| Task to carry out |
Count the lines in the data below where the string "with" occurs, please, and give the number alone.

| Given records |
Relaxed structures: AlB3N4

A uniaxial stress strained AlB3N4 along [110]. Positive strain is tensile. The atoms and the rest of the lattice relaxed, so that the only stress is the imposed one.

AlB3N4 (P-43m), -0.5% uniaxial strain along [110], relaxed in r2SCAN (VASP):
{"group": "Cmm2", "cell": {"a": 5.38, "b": 5.408, "c": 3.829}, "sites": [["Al", "2b", 0, 0.5, 0.5011], ["B", "2a", 0, 0, 0.4994], ["B", "4c", 0.25, 0.25, 0.9999], ["N", "4d", 0.2322, 0, 0.2318], ["N", "4e", 0, 0.232, 0.768]]}

AlB3N4 (P-43m), -0.5% uniaxial strain along [110], relaxed in PBEsol (Quantum ESPRESSO):
{"group": "Cmm2", "cell": {"a": 5.376, "b": 5.404, "c": 3.827}, "sites": [["Al", "2b", 0, 0.5, 0.5011], ["B", "2a", 0, 0, 0.4995], ["B", "4c", 0.25, 0.25, 0], ["N", "4d", 0.2313, 0, 0.2308], ["N", "4e", 0, 0.231, 0.7689]]}

AlB3N4 (P-43m), -1% uniaxial strain along [110], relaxed in r2SCAN (VASP):
{"group": "Cmm2", "cell": {"a": 5.353, "b": 5.409, "c": 3.836}, "sites": [["Al", "2b", 0, 0.5, 0.5021], ["B", "2a", 0, 0, 0.4989], ["B", "4c", 0.25, 0.25, 0.9998], ["N", "4d", 0.2324, 0, 0.2316], ["N", "4e", 0, 0.2319, 0.7681]]}

AlB3N4 (P-43m), -1% uniaxial strain along [110], relaxed in PBEsol (Quantum ESPRESSO):
{"group": "Cmm2", "cell": {"a": 5.349, "b": 5.405, "c": 3.833}, "sites": [["Al", "2b", 0, 0.5, 0.5022], ["B", "2a", 0, 0, 0.499], ["B", "4c", 0.25, 0.25, 0.9999], ["N", "4d", 0.2315, 0, 0.2306], ["N", "4e", 0, 0.2309, 0.7689]]}

AlB3N4 (P-43m), -1.5% uniaxial strain along [110], relaxed in r2SCAN (VASP):
{"group": "Cmm2", "cell": {"a": 5.326, "b": 5.41, "c": 3.842}, "sites": [["Al", "2b", 0, 0.5, 0.5032], ["B", "2a", 0, 0, 0.4983], ["B", "4c", 0.25, 0.25, 0.9998], ["N", "4d", 0.2325, 0, 0.2314], ["N", "4e", 0, 0.2318, 0.7681]]}

AlB3N4 (P-43m), -1.5% uniaxial strain along [110], relaxed in PBEsol (Quantum ESPRESSO):
{"group": "Cmm2", "cell": {"a": 5.322, "b": 5.405, "c": 3.84}, "sites": [["Al", "2b", 0, 0.5, 0.5033], ["B", "2a", 0, 0, 0.4985], ["B", "4c", 0.25, 0.25, 0.9999], ["N", "4d", 0.2317, 0, 0.2303], ["N", "4e", 0, 0.2307, 0.7689]]}

AlB3N4 (P-43m), -1.5% uniaxial strain along [110], other dimensions held, relaxed in r2SCAN (VASP):
{"group": "Cmm2", "cell": {"a": 5.326, "b": 5.407, "c": 3.823}, "sites": [["Al", "2b", 0, 0.5, 0.5032], ["B", "2a", 0, 0, 0.4984], ["B", "4c", 0.25, 0.25, 0.9998], ["N", "4d", 0.2324, 0, 0.2314], ["N", "4e", 0, 0.2316, 0.768]]}

AlB3N4 (P-43m), -1.5% uniaxial strain along [110], other dimensions held, relaxed in PBEsol (Quantum ESPRESSO):
{"group": "Cmm2", "cell": {"a": 5.322, "b": 5.403, "c": 3.82}, "sites": [["Al", "2b", 0, 0.5, 0.5033], ["B", "2a", 0, 0, 0.4986], ["B", "4c", 0.25, 0.25, 0.9999], ["N", "4d", 0.2316, 0, 0.2303], ["N", "4e", 0, 0.2306, 0.7688]]}
Relaxed surfaces of RhCo2Ga4 (I4/mmm)

Miller indices refer to the conventional cell with roughly a = 5.8 Å, c = 5.6 Å. A slab's termination, or an adsorbate's site, needn't be the most stable one. Unless it was free, the lattice is the bulk crystal's, which may come from another functional.

A (110) slab (6 Co, 12 Ga and 3 Rh atoms), relaxed in r2SCAN with the first 7 atoms held:
21
Lattice="5.0095 0 0 -1.8191 4.6676 0 0 0 24.6793" pbc="T T F"
Ga 2.505 0 11.306
Ga -0.91 2.334 11.306
Rh 1.595 2.334 11.306
Ga 0.798 1.167 13.374
Co 3.302 1.167 13.374
Co -0.112 3.501 13.374
Ga 2.393 3.501 13.374
Ga -0.908 2.333 7.087
Ga 0.687 4.667 7.087
Rh -1.817 4.666 7.252
Ga 0.8 1.169 9.225
Ga 2.392 3.498 9.225
Co 3.289 1.176 9.255
Co -0.097 3.491 9.256
Rh -1.817 4.666 15.378
Ga -0.908 2.332 15.468
Ga 0.687 4.667 15.468
Co 3.395 1.104 17.473
Co -0.197 3.559 17.473
Ga 0.85 1.235 17.645
Ga 2.349 3.428 17.645

A (101) slab (6 Co, 12 Ga and 3 Rh atoms, net moment 0.5 μB), relaxed in r2SCAN with the first 7 atoms held:
21
Lattice="5.0095 0 0 -1.5952 4.7488 0 0 0 24.5026" pbc="T T F"
Ga 2.393 0.08 11.235
Co 4.898 0.08 11.235
Ga 4.1 2.455 11.235
Ga 0.686 1.308 13.268
Rh 3.19 1.308 13.268
Co -0.112 3.682 13.268
Ga 2.393 3.682 13.268
Ga 2.558 0.017 7.05
Ga 4.213 2.319 7.05
Co 1.703 2.377 7.313
Ga 0.776 1.242 9.2
Co 3.301 1.229 9.225
Rh -0.037 3.629 9.217
Ga 2.484 3.617 9.2
Co 1.501 2.523 15.218
Ga 2.244 0.129 15.319
Ga 4.006 2.58 15.319
Co 2.983 1.457 17.212
Rh -0.059 3.644 17.336
Ga 0.541 1.236 17.434
Ga 2.415 3.843 17.434

A (112) slab (10 Co, 20 Ga and 5 Rh atoms), relaxed in r2SCAN:
35
Lattice="5.0095 0 0 0 8.2714 0 0 0 26.009" pbc="T T F"
Ga 1.187 2.36 7.293
Co 3.64 2.038 7.59
Ga 4.336 4.231 8.214
Rh 1.343 0.068 8.323
Ga 3.889 7.981 8.254
Ga 2.272 6.227 9.319
Co 4.861 6.138 9.54
Ga 2.431 1.845 9.681
Co 4.935 2.123 9.651
Rh 3.094 4.167 10.515
Ga 0.634 8.239 10.657
Ga 0.617 4.153 10.761
Ga 3.945 6.192 11.787
Co 1.491 2.078 11.892
Ga 3.994 2.137 11.873
Co 1.459 6.196 11.895
Ga 2.28 0.001 13.004
Ga 2.281 4.143 13.004
Rh 4.785 8.252 13.004
Ga 0.567 2.136 14.135
Co 3.07 2.078 14.116
Co 3.102 6.196 14.112
Ga 0.616 6.192 14.221
Ga 3.944 4.153 15.247
Ga 3.928 8.239 15.351
Rh 1.467 4.167 15.492
Ga 2.131 1.846 16.328
Co 4.636 2.123 16.357
Co 4.709 6.138 16.467
Ga 2.289 6.227 16.688
Rh 3.219 0.067 17.685
Ga 0.226 4.23 17.793
Ga 0.672 7.981 17.753
Co 0.922 2.038 18.418
Ga 3.376 2.359 18.716

A (321) slab (14 Co, 28 Ga and 7 Rh atoms, net moment 1.5 μB), relaxed in r2SCAN with the first 21 atoms held:
49
Lattice="5.0095 0 0 -2.0429 12.3802 0 0 0 26.0344" pbc="T T F"
Ga 2.505 2.763 11.068
Ga -1.021 8.953 11.068
Co 1.483 8.953 11.068
Ga 0.91 0.563 11.848
Rh 3.414 0.563 11.848
Co -0.112 6.754 11.848
Ga 2.393 6.754 11.848
Ga 0.798 4.554 12.627
Co 3.302 4.554 12.627
Ga 2.281 10.744 12.627
Co 1.707 2.354 13.407
Ga 4.212 2.354 13.407
Ga 0.686 8.544 13.407
Rh 3.19 8.544 13.407
Co 0.112 0.154 14.187
Ga 2.617 0.154 14.187
Ga -0.91 6.344 14.187
Rh 0 4.145 14.966
Ga 2.505 4.145 14.966
Ga -1.021 10.335 14.966
Co 1.483 10.335 14.966
Ga 2.805 1.286 7.097
Rh 0.29 1.439 7.354
Ga -1.084 11.546 7.866
Ga 0.676 3.421 8.648
Ga 2.296 9.351 8.656
Co 3.149 3.079 8.768
Rh -0.213 9.404 8.808
Ga 0.706 7.175 9.449
Ga 4.263 0.937 9.481
Co 1.761 0.903 9.607
Ga 4.091 4.95 10.204
Rh 1.604 5.013 10.274
Ga 0.591 11.143 10.289
Co 3.067 11.137 10.32
Co -0.094 8.182 15.738
Ga 0.909 1.97 15.755
Ga 2.431 8.138 15.933
Rh -0.278 12.136 16.434
Co 3.413 5.904 16.502
Ga 2.227 12.19 16.475
Ga 0.876 6.093 16.644
Co 1.61 3.831 17.236
Ga 4.142 3.746 17.449
Ga 0.637 9.848 17.404
Co 0.158 1.53 18.048
Ga 2.615 1.723 18.192
Co 1.214 11.837 18.62
Ga -1.3 11.649 18.842
Relaxed surfaces of Bi2Si3O9 (P63/m)

Miller indices refer to the conventional cell with roughly a = 6.8 Å, c = 9.5 Å. A slab's termination, or an adsorbate's site, needn't be the most stable one. Unless it was free, the lattice is the bulk crystal's, which may come from another functional.

A (10-10) slab (8 Bi, 36 O and 12 Si atoms), relaxed in r2SCAN+rVV10:
56
Lattice="6.8073 0 0 0 9.4105 0 0 0 25.2653" pbc="T T F"
O 4.635 5.683 7.336
O 4.635 8.433 7.336
O 1.476 1.034 7.671
O 1.476 3.672 7.671
Bi 6.756 5.107 7.979
Si 4.174 7.058 8.003
Bi 6.756 9.009 7.979
O 3.744 2.353 8.242
Si 2.094 2.353 8.333
O 2.571 7.058 8.531
O 5.867 1.002 9.267
Si 4.963 2.353 9.291
O 5.867 3.703 9.267
O 5.048 7.058 9.465
O 1.834 2.353 10
Si 1.827 7.058 9.984
O 0.871 5.732 10.078
O 0.871 8.384 10.078
O 4.379 2.353 10.832
Si 4.611 7.058 11.007
O 2.964 7.058 11.155
Si 2.824 2.353 11.3
Bi 0.002 0.285 11.694
Bi 0.002 4.421 11.694
O 5.08 5.717 11.772
O 5.08 8.399 11.772
O 2.466 1.015 12.145
O 2.466 3.69 12.145
O 0.938 5.72 13.121
O 0.938 8.395 13.121
O 5.131 1.012 13.494
O 5.131 3.693 13.494
Bi 3.402 4.99 13.572
Bi 3.402 9.126 13.572
Si 0.58 7.058 13.966
O 0.44 2.353 14.11
Si 5.6 2.353 14.258
O 5.832 7.058 14.434
O 2.532 1.027 15.187
O 2.532 3.679 15.187
Si 1.576 2.353 15.281
O 1.57 7.058 15.265
O 5.163 2.353 15.8
O 4.344 5.707 15.998
Si 5.248 7.058 15.974
O 4.344 8.408 15.998
O 0.833 2.353 16.735
Si 1.309 7.058 16.932
O 6.467 7.058 17.023
Bi 3.455 0.401 17.286
Si 6.037 2.353 17.263
Bi 3.455 4.304 17.286
O 1.928 5.739 17.594
O 1.928 8.377 17.594
O 5.576 0.978 17.929
O 5.576 3.728 17.929

A (10-10) slab (12 Bi, 54 O and 18 Si atoms), relaxed in r2SCAN+rVV10 with the first 40 atoms held:
84
Lattice="6.8073 0 0 0 9.4105 0 0 0 31.1606" pbc="T T F"
Bi 0 0.285 11.65
Bi 0 4.421 11.65
O 5.089 5.713 11.676
O 5.089 8.403 11.676
O 2.523 1.007 12.14
O 2.523 3.698 12.14
O 0.881 5.713 13.125
O 0.881 8.403 13.125
O 5.122 1.007 13.59
O 5.122 3.698 13.59
Bi 3.404 4.99 13.615
Bi 3.404 9.126 13.615
Si 0.502 7.058 13.925
O 0.453 2.353 14.117
Si 5.625 2.353 14.318
O 5.766 7.058 14.456
O 2.567 1.007 15.116
O 2.567 3.698 15.116
Si 1.684 2.353 15.187
O 1.494 7.058 15.241
O 5.313 2.353 15.92
O 4.241 5.713 16.045
Si 5.123 7.058 15.973
O 4.241 8.403 16.045
O 1.041 2.353 16.704
Si 1.183 7.058 16.842
O 6.354 7.058 17.044
Si 6.306 2.353 17.236
Bi 3.404 0.285 17.545
Bi 3.404 4.421 17.545
O 1.686 5.713 17.571
O 1.686 8.403 17.571
O 5.926 1.007 18.035
O 5.926 3.698 18.035
O 4.285 5.713 19.021
O 4.285 8.403 19.021
O 1.718 1.007 19.485
O 1.718 3.698 19.485
Bi 0 4.99 19.511
Bi 0 9.126 19.511
O 4.628 5.681 7.275
O 4.628 8.435 7.275
O 1.479 1.034 7.676
O 1.479 3.672 7.676
Bi 6.749 5.105 7.945
Si 4.165 7.058 7.939
Bi 6.749 9.01 7.945
O 3.748 2.353 8.237
Si 2.098 2.353 8.339
O 2.561 7.058 8.479
O 5.874 1 9.245
O 5.874 3.705 9.245
Si 4.971 2.353 9.278
O 5.047 7.058 9.392
Si 1.83 7.058 9.941
O 1.856 2.353 10.009
O 0.872 5.731 10.048
O 0.872 8.385 10.048
O 4.414 2.353 10.827
Si 4.61 7.058 10.937
O 2.967 7.058 11.102
Si 2.858 2.353 11.306
Si 3.949 7.058 19.854
O 3.84 2.353 20.059
Si 2.197 2.353 20.223
O 2.394 7.058 20.334
O 5.935 1.025 21.112
O 5.935 3.68 21.112
Si 4.978 2.353 21.22
O 4.951 7.058 21.152
O 1.76 2.353 21.769
O 0.933 5.706 21.916
Si 1.836 7.058 21.883
O 0.933 8.41 21.916
O 4.247 2.353 22.681
Si 4.709 7.058 22.822
O 3.06 7.058 22.924
Bi 0.058 0.4 23.215
Si 2.642 2.353 23.222
Bi 0.058 4.305 23.215
O 5.329 5.739 23.485
O 5.329 8.377 23.485
O 2.18 0.976 23.886
O 2.18 3.73 23.886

| Answer to this problem |
6